Tried the pre-trained model 0.5.1 and the results were not so good? Am I missing anything?

sumeet.tiwari · September 16, 2019, 5:27pm

I downloaded the tried the pretrained model 0.5.1 and the results were not so good when trying with audio files at 16Khz. What need to be done to get state of the art results? Thanks

dabinat · September 16, 2019, 6:37pm

The pre-trained model is a work in progress with a fraction of the data used in a production model and you will either need to wait for the model to improve or augment it with your own data.

lissyx · September 17, 2019, 7:54am

Please give more context on what you are doing.
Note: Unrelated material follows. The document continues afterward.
DFT results

Formula	Symmetry	System	Theory	Remark	Result
AgBi2S3Br	P21/m, no. 11	+2.4% strain applied along the [100] axis	DFT (PBEsol)	-	strain energy 1.476 meV atom⁻¹; uniaxial stress (+ tensile, − compressive) 0.873 GPa
Zr3S4	Cmmm, no. 65	+3% equibiaxial strain in (100), other strain components zero	DFT (PBE)	doubtful	strain energy 22.71 meV atom⁻¹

sumeet.tiwari · September 17, 2019, 9:40am

I recorded a file using amazon polly on audacity with rate 16KHz.
soxi joana.wav
Input File : ‘joana.wav’
Channels : 1
Sample Rate : 16000
Precision : 16-bit
Duration : 00:00:08.31 = 132912 samples ~ 623.025 CDDA sectors
File Size : 266k
Bit Rate : 256k
Sample Encoding: 16-bit Signed Integer PCM

deepspeech --model deepspeech-0.5.1-models/output_graph.pbmm --alphabet deepspeech-0.5.1-models/alphabet.txt --lm deepspeech-0.5.1-models/lm.binary --trie deepspeech-0.5.1-models/trie --audio joana.wav

Expected - hi my name is joanna welcome to same space how to install the data in my server and download it later on.
Got - hi my name is joanna welcome to same space how to install the date my serverino mood it later on

serverino is not even a word.

This is a very good quality audio and it should have been flawless
joana.wav.zip (217.8 KB)

lissyx · September 17, 2019, 12:48pm

So you have a feminine TTS voice.

I heard sand space instead of same space, and with the voice they use, I have a hard time hearing the server and download it later, to be honest.

Our dataset for training still lacks good amount of feminine tone of voice, and you are relying on TTS. It’s not surprising the results are not perfect.

I’m not really sure what can be quickly improved in your case …

sumeet.tiwari · September 17, 2019, 1:09pm

What data sets have been used to train this pretrained release model. I will exclude them and add other examples and fine tune. In the release page it is said that train_files Fisher, LibriSpeech, and Switchboard training corpora.
Have you used the full datasets mentioned above or parts of it.

lissyx · September 17, 2019, 2:53pm

This is in the release notes.